Optimization of the luminescence emission of Si nanocrystals synthesized from non-stoichiometric Si oxides using a Central Composite Design of the deposition process

Abstract

Si oxide films with a controlled excess of Si were deposited on Si wafers by LPCVD using Si2H6 and O2, thermally annealed to 1100 °C for 1 h to form Si nanocrystals embedded in SiO2 and subsequently annealed at 450 °C in forming gas. The samples were characterized by Fourier transform infrared spectroscopy, spectroscopic ellipsometry and cathodoluminescence spectroscopy. The excess of Si in the as-deposited samples, ranging from 0 to 70% in volume, was obtained from the ellipsometry data analysis. After annealing at 1100 °C, the samples show a luminescence band (peaking at 665 nm) at 80 K and at room temperature which is associated to the presence of Si nanocrystals.
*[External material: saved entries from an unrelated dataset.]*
Relaxed structures: Pt4Pd3Al

In Pt4Pd3Al, one Al atom in 4 was replaced by Zn, Ga or Cd. All runs used one cell of 32 atoms, in which the atoms and the lattice relaxed.

Pt4Pd3Al (C2/m), relaxed in HSE06:
{"group": "C2/m", "cell": {"a": 5.52, "b": 5.52, "c": 8.204, "beta": 109.56}, "sites": [["Al", "2b", 0, 0.5, 0], ["Pd", "2a", 0, 0, 0], ["Pd", "4i", 0.2472, 0, 0.494], ["Pt", "8j", 0.13, 0.25, 0.7603]]}

Pt4Pd3Al (C2/m), relaxed in HISS:
{"group": "C2/m", "cell": {"a": 5.506, "b": 5.505, "c": 8.187, "beta": 109.51}, "sites": [["Al", "2b", 0, 0.5, 0], ["Pd", "2a", 0, 0, 0], ["Pd", "4i", 0.2472, 0, 0.4938], ["Pt", "8j", 0.1301, 0.25, 0.7608]]}

Zn substituting for Al in Pt4Pd3Al (C2/m), 1 in 4, relaxed in r2SCAN:
{"group": "C2/m", "cell": {"a": 11.057, "b": 11.057, "c": 8.241, "beta": 109.58}, "sites": [["Al", "2b", 0, 0.5, 0], ["Al", "4e", 0.25, 0.25, 0], ["Pd", "4g", 0, 0.2479, 0], ["Pd", "4i", 0.1256, 0.5, 0.505], ["Pd", "4i", 0.127, 0, 0.5054], ["Pd", "4i", 0.2476, 0, 0.999], ["Pd", "8j", 0.1236, 0.2507, 0.4942], ["Pt", "8j", 0.0645, 0.1259, 0.7556], ["Pt", "8j", 0.0653, 0.3754, 0.7613], ["Pt", "8j", 0.1846, 0.375, 0.2397], ["Pt", "8j", 0.1868, 0.1256, 0.2434], ["Zn", "2a", 0, 0, 0]]}

Zn substituting for Al in Pt4Pd3Al (C2/m), 1 in 4, relaxed in PBEsol:
{"group": "C2/m", "cell": {"a": 10.986, "b": 10.987, "c": 8.198, "beta": 109.56}, "sites": [["Al", "2a", 0, 0, 0], ["Al", "4e", 0.25, 0.25, 0], ["Pd", "4g", 0, 0.2514, 0], ["Pd", "4i", 0.1256, 0, 0.5046], ["Pd", "4i", 0.1267, 0.5, 0.5049], ["Pd", "4i", 0.2484, 0.5, 0.9993], ["Pd", "8j", 0.1238, 0.2495, 0.495], ["Pt", "8j", 0.0641, 0.3743, 0.755], ["Pt", "8j", 0.0648, 0.1248, 0.7592], ["Pt", "8j", 0.1852, 0.125, 0.2415], ["Pt", "8j", 0.1868, 0.3746, 0.2443], ["Zn", "2b", 0, 0.5, 0]]}

Zn substituting for Al in Pt4Pd3Al (C2/m), 1 in 4, relaxed in HSE06:
{"group": "C2/m", "cell": {"a": 11.035, "b": 11.033, "c": 8.219, "beta": 109.54}, "sites": [["Al", "2b", 0, 0.5, 0], ["Al", "4e", 0.25, 0.25, 0], ["Pd", "4g", 0, 0.2468, 0], ["Pd", "4i", 0.1254, 0.5, 0.5053], ["Pd", "4i", 0.1271, 0, 0.5059], ["Pd", "4i", 0.2462, 0, 0.9978], ["Pd", "8j", 0.1234, 0.2507, 0.4934], ["Pt", "8j", 0.0646, 0.1267, 0.755], ["Pt", "8j", 0.0657, 0.3758, 0.7631], ["Pt", "8j", 0.1839, 0.3751, 0.2388], ["Pt", "8j", 0.1876, 0.1258, 0.2431], ["Zn", "2a", 0, 0, 0]]}

Ga substituting for Al in Pt4Pd3Al (C2/m), 1 in 4, relaxed in r2SCAN:
{"group": "C2/m", "cell": {"a": 11.07, "b": 11.072, "c": 8.233, "beta": 109.61}, "sites": [["Al", "2b", 0, 0.5, 0], ["Al", "4e", 0.25, 0.25, 0], ["Ga", "2a", 0, 0, 0], ["Pd", "4g", 0, 0.2507, 0], ["Pd", "4i", 0.1262, 0.5, 0.5057], ["Pd", "4i", 0.1264, 0, 0.5052], ["Pd", "4i", 0.2494, 0.5, 0.0003], ["Pd", "8j", 0.1237, 0.2501, 0.4948], ["Pt", "8j", 0.0647, 0.3752, 0.7593], ["Pt", "8j", 0.0651, 0.1256, 0.7584], ["Pt", "8j", 0.185, 0.3751, 0.2411], ["Pt", "8j", 0.1859, 0.1255, 0.2412]]}

Ga substituting for Al in Pt4Pd3Al (C2/m), 1 in 4, relaxed in PBEsol:
{"group": "C2/m", "cell": {"a": 10.999, "b": 11.001, "c": 8.193, "beta": 109.59}, "sites": [["Al", "2a", 0, 0, 0], ["Al", "4e", 0.25, 0.25, 0], ["Ga", "2b", 0, 0.5, 0], ["Pd", "4g", 0, 0.2493, 0], ["Pd", "4i", 0.1261, 0, 0.5051], ["Pd", "4i", 0.1263, 0.5, 0.5047], ["Pd", "4i", 0.2494, 0, 0.0002], ["Pd", "8j", 0.1239, 0.2499, 0.4954], ["Pt", "8j", 0.0643, 0.1248, 0.7578], ["Pt", "8j", 0.0646, 0.3745, 0.757], ["Pt", "8j", 0.1855, 0.1249, 0.2426], ["Pt", "8j", 0.1861, 0.3746, 0.2426]]}

Ga substituting for Al in Pt4Pd3Al (C2/m), 1 in 4, relaxed in HSE06:
{"group": "C2/m", "cell": {"a": 11.05, "b": 11.05, "c": 8.205, "beta": 109.57}, "sites": [["Al", "2b", 0, 0.5, 0], ["Al", "4e", 0.25, 0.25, 0], ["Ga", "2a", 0, 0, 0], ["Pd", "4g", 0, 0.2505, 0], ["Pd", "4i", 0.1262, 0.5, 0.5061], ["Pd", "4i", 0.1265, 0, 0.5057], ["Pd", "4i", 0.2497, 0.5, 0.0007], ["Pd", "8j", 0.1237, 0.2502, 0.4942], ["Pt", "8j", 0.0649, 0.3753, 0.7605], ["Pt", "8j", 0.0652, 0.1258, 0.7589], ["Pt", "8j", 0.1848, 0.3751, 0.2403], ["Pt", "8j", 0.1859, 0.1255, 0.2404]]}

Cd substituting for Al in Pt4Pd3Al (C2/m), 1 in 4, relaxed in r2SCAN:
{"group": "C2/m", "cell": {"a": 11.096, "b": 11.093, "c": 8.276, "beta": 109.55}, "sites": [["Al", "2b", 0, 0.5, 0], ["Al", "4e", 0.25, 0.25, 0], ["Cd", "2a", 0, 0, 0], ["Pd", "4g", 0, 0.2508, 0], ["Pd", "4i", 0.125, 0.5, 0.505], ["Pd", "4i", 0.1267, 0, 0.5023], ["Pd", "4i", 0.2496, 0.5, 0.0019], ["Pd", "8j", 0.1233, 0.2511, 0.4931], ["Pt", "8j", 0.0645, 0.3762, 0.7609], ["Pt", "8j", 0.0663, 0.1286, 0.751], ["Pt", "8j", 0.1843, 0.3759, 0.2414], ["Pt", "8j", 0.1908, 0.1283, 0.247]]}

Cd substituting for Al in Pt4Pd3Al (C2/m), 1 in 4, relaxed in PBEsol:
{"group": "C2/m", "cell": {"a": 11.021, "b": 11.02, "c": 8.234, "beta": 109.53}, "sites": [["Al", "2b", 0, 0.5, 0], ["Al", "4e", 0.25, 0.25, 0], ["Cd", "2a", 0, 0, 0], ["Pd", "4g", 0, 0.2515, 0], ["Pd", "4i", 0.1251, 0.5, 0.5044], ["Pd", "4i", 0.1265, 0, 0.5023], ["Pd", "4i", 0.2488, 0.5, 0.0014], ["Pd", "8j", 0.1236, 0.2509, 0.4941], ["Pt", "8j", 0.0641, 0.3759, 0.7586], ["Pt", "8j", 0.0656, 0.128, 0.7506], ["Pt", "8j", 0.185, 0.3757, 0.2431], ["Pt", "8j", 0.1903, 0.1278, 0.2478]]}

Cd substituting for Al in Pt4Pd3Al (C2/m), 1 in 4, relaxed in HSE06:
{"group": "C2/m", "cell": {"a": 11.08, "b": 11.073, "c": 8.249, "beta": 109.54}, "sites": [["Al", "2b", 0, 0.5, 0], ["Al", "4e", 0.25, 0.25, 0], ["Cd", "2a", 0, 0, 0], ["Pd", "4g", 0, 0.25, 0], ["Pd", "4i", 0.1249, 0.5, 0.5057], ["Pd", "4i", 0.1267, 0, 0.5022], ["Pd", "4i", 0.2491, 0, 0.9962], ["Pd", "8j", 0.1233, 0.2512, 0.4926], ["Pt", "8j", 0.0647, 0.377, 0.7627], ["Pt", "8j", 0.0663, 0.1297, 0.7503], ["Pt", "8j", 0.1835, 0.3761, 0.2412], ["Pt", "8j", 0.1918, 0.1285, 0.2463]]}

Cd substituting for Al in Pt4Pd3Al (C2/m), 1 in 4, relaxed in HISS:
{"group": "C2/m", "cell": {"a": 11.056, "b": 11.051, "c": 8.229, "beta": 109.53}, "sites": [["Al", "2b", 0, 0.5, 0], ["Al", "4e", 0.25, 0.25, 0], ["Cd", "2a", 0, 0, 0], ["Pd", "4g", 0, 0.2489, 0], ["Pd", "4i", 0.125, 0.5, 0.506], ["Pd", "4i", 0.1266, 0, 0.5023], ["Pd", "4i", 0.2479, 0, 0.995], ["Pd", "8j", 0.1233, 0.2511, 0.4924], ["Pt", "8j", 0.0648, 0.3775, 0.7639], ["Pt", "8j", 0.0661, 0.1303, 0.7497], ["Pt", "8j", 0.1829, 0.3762, 0.2409], ["Pt", "8j", 0.1925, 0.1286, 0.2461]]}

Relaxed structures: NbAsO5

In NbAsO5, one Nb atom in 4 was replaced by Zr, Sn or Hf. All runs used one cell of 28 atoms, in which the atoms and the lattice relaxed.

Zr substituting for Nb in NbAsO5 (P4/n), 1 in 4, spin-polarized, relaxed in r2SCAN:
{"group": "I4", "cell": {"a": 9.361, "c": 8.212}, "sites": [["As", "8c", 0.2479, 0.2488, 0.2489], ["Nb", "2a", 0, 0, 0.3949], ["Nb", "4b", 0, 0.5, 0.1043], ["O", "2a", 0, 0, 0.131], ["O", "2a", 0, 0, 0.6139], ["O", "4b", 0, 0.5, 0.3897], ["O", "8c", 0.1208, 0.8277, 0.3645], ["O", "8c", 0.1217, 0.3256, 0.1326], ["O", "8c", 0.1238, 0.3281, 0.6354], ["O", "8c", 0.1257, 0.82, 0.8663], ["Zr", "2a", 0, 0, 0.8819]]}

Zr substituting for Nb in NbAsO5 (P4/n), 1 in 4, spin-polarized, relaxed in PBEsol:
{"group": "I4", "cell": {"a": 9.42, "c": 8.124}, "sites": [["As", "8c", 0.2481, 0.2492, 0.2487], ["Nb", "2a", 0, 0, 0.3912], ["Nb", "4b", 0, 0.5, 0.1063], ["O", "2a", 0, 0, 0.1321], ["O", "2a", 0, 0, 0.6144], ["O", "4b", 0, 0.5, 0.3875], ["O", "8c", 0.1236, 0.8308, 0.3667], ["O", "8c", 0.1239, 0.3294, 0.1304], ["O", "8c", 0.1258, 0.3315, 0.6336], ["O", "8c", 0.1271, 0.823, 0.8681], ["Zr", "2a", 0, 0, 0.8847]]}

Zr substituting for Nb in NbAsO5 (P4/n), 1 in 4, spin-polarized, relaxed in r2SCAN+rVV10:
{"group": "I4", "cell": {"a": 9.274, "c": 8.16}, "sites": [["As", "8c", 0.2479, 0.2489, 0.249], ["Nb", "2a", 0, 0, 0.3973], ["Nb", "4b", 0, 0.5, 0.1022], ["O", "2a", 0, 0, 0.1343], ["O", "2a", 0, 0, 0.6175], ["O", "4b", 0, 0.5, 0.3858], ["O", "8c", 0.1167, 0.8226, 0.3659], ["O", "8c", 0.1175, 0.3205, 0.131], ["O", "8c", 0.1198, 0.3232, 0.6342], ["O", "8c", 0.1213, 0.8146, 0.8674], ["Zr", "2a", 0, 0, 0.8847]]}

Sn substituting for Nb in NbAsO5 (P4/n), 1 in 4, spin-polarized, relaxed in r2SCAN:
{"group": "I4", "cell": {"a": 9.283, "c": 8.148}, "sites": [["As", "8c", 0.2479, 0.7508, 0.751], ["Nb", "2a", 0, 0, 0.3894], ["Nb", "4b", 0, 0.5, 0.1047], ["O", "2a", 0, 0, 0.1201], ["O", "2a", 0, 0, 0.6117], ["O", "4b", 0, 0.5, 0.3882], ["O", "8c", 0.1183, 0.3221, 0.6368], ["O", "8c", 0.1186, 0.8158, 0.8728], ["O", "8c", 0.1194, 0.8251, 0.3631], ["O", "8c", 0.1202, 0.3233, 0.1332], ["Sn", "2a", 0, 0, 0.8656]]}

Sn substituting for Nb in NbAsO5 (P4/n), 1 in 4, spin-polarized, relaxed in PBEsol:
{"group": "I4", "cell": {"a": 9.34, "c": 8.048}, "sites": [["As", "8c", 0.2473, 0.751, 0.7509], ["Nb", "2a", 0, 0, 0.3833], ["Nb", "4b", 0, 0.5, 0.1072], ["O", "2a", 0, 0, 0.1229], ["O", "2a", 0, 0, 0.6106], ["O", "4b", 0, 0.5, 0.3859], ["O", "8c", 0.1181, 0.8155, 0.8757], ["O", "8c", 0.1186, 0.3239, 0.6356], ["O", "8c", 0.1209, 0.8268, 0.3646], ["O", "8c", 0.1213, 0.3258, 0.1307], ["Sn", "2a", 0, 0, 0.8668]]}

Sn substituting for Nb in NbAsO5 (P4/n), 1 in 4, spin-polarized, relaxed in r2SCAN+rVV10:
{"group": "I4", "cell": {"a": 9.212, "c": 8.095}, "sites": [["As", "8c", 0.248, 0.7509, 0.7511], ["Nb", "2a", 0, 0, 0.3909], ["Nb", "4b", 0, 0.5, 0.1031], ["O", "2a", 0, 0, 0.1231], ["O", "2a", 0, 0, 0.6144], ["O", "4b", 0, 0.5, 0.3847], ["O", "8c", 0.1152, 0.3184, 0.6353], ["O", "8c", 0.1158, 0.8122, 0.8739], ["O", "8c", 0.1161, 0.8209, 0.3644], ["O", "8c", 0.1172, 0.3195, 0.1322], ["Sn", "2a", 0, 0, 0.8685]]}

Hf substituting for Nb in NbAsO5 (P4/n), 1 in 4, spin-polarized, relaxed in r2SCAN:
{"group": "I4", "cell": {"a": 9.356, "c": 8.179}, "sites": [["As", "8c", 0.2484, 0.2493, 0.2495], ["Hf", "2a", 0, 0, 0.8783], ["Nb", "2a", 0, 0, 0.3937], ["Nb", "4b", 0, 0.5, 0.1048], ["O", "2a", 0, 0, 0.1286], ["O", "2a", 0, 0, 0.6143], ["O", "4b", 0, 0.5, 0.389], ["O", "8c", 0.1211, 0.8277, 0.3649], ["O", "8c", 0.1219, 0.3258, 0.1328], ["O", "8c", 0.1236, 0.3279, 0.6353], ["O", "8c", 0.125, 0.8208, 0.8669]]}

Hf substituting for Nb in NbAsO5 (P4/n), 1 in 4, spin-polarized, relaxed in PBEsol:
{"group": "I4", "cell": {"a": 9.415, "c": 8.096}, "sites": [["As", "8c", 0.2486, 0.2497, 0.2493], ["Hf", "2a", 0, 0, 0.8813], ["Nb", "2a", 0, 0, 0.39], ["Nb", "4b", 0, 0.5, 0.1068], ["O", "2a", 0, 0, 0.1305], ["O", "2a", 0, 0, 0.6146], ["O", "4b", 0, 0.5, 0.3869], ["O", "8c", 0.1238, 0.8307, 0.367], ["O", "8c", 0.124, 0.3294, 0.1305], ["O", "8c", 0.1254, 0.3311, 0.6336], ["O", "8c", 0.1261, 0.8234, 0.8686]]}

Hf substituting for Nb in NbAsO5 (P4/n), 1 in 4, spin-polarized, relaxed in r2SCAN+rVV10:
{"group": "I4", "cell": {"a": 9.267, "c": 8.133}, "sites": [["As", "8c", 0.2484, 0.2494, 0.2496], ["Hf", "2a", 0, 0, 0.8816], ["Nb", "2a", 0, 0, 0.3962], ["Nb", "4b", 0, 0.5, 0.1027], ["O", "2a", 0, 0, 0.1319], ["O", "2a", 0, 0, 0.6176], ["O", "4b", 0, 0.5, 0.3854], ["O", "8c", 0.1168, 0.8225, 0.3661], ["O", "8c", 0.1177, 0.3206, 0.1313], ["O", "8c", 0.1194, 0.3228, 0.6342], ["O", "8c", 0.1205, 0.8154, 0.868]]}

The growth rate, the excess of Si incorporated to the films and the intensity of the luminescence band were modelled using a Face-Centered Central Composite Design as a function of the main deposition variables (pressure, 185–300 mTorr; temperature, 250–400 °C; Si2H6/O2 flow ratio, 2–5) aiming to control the growth process and the incorporation of Si in excess as well as to determine the experimental conditions that yield the samples with the maximum intensity of the luminescence emission.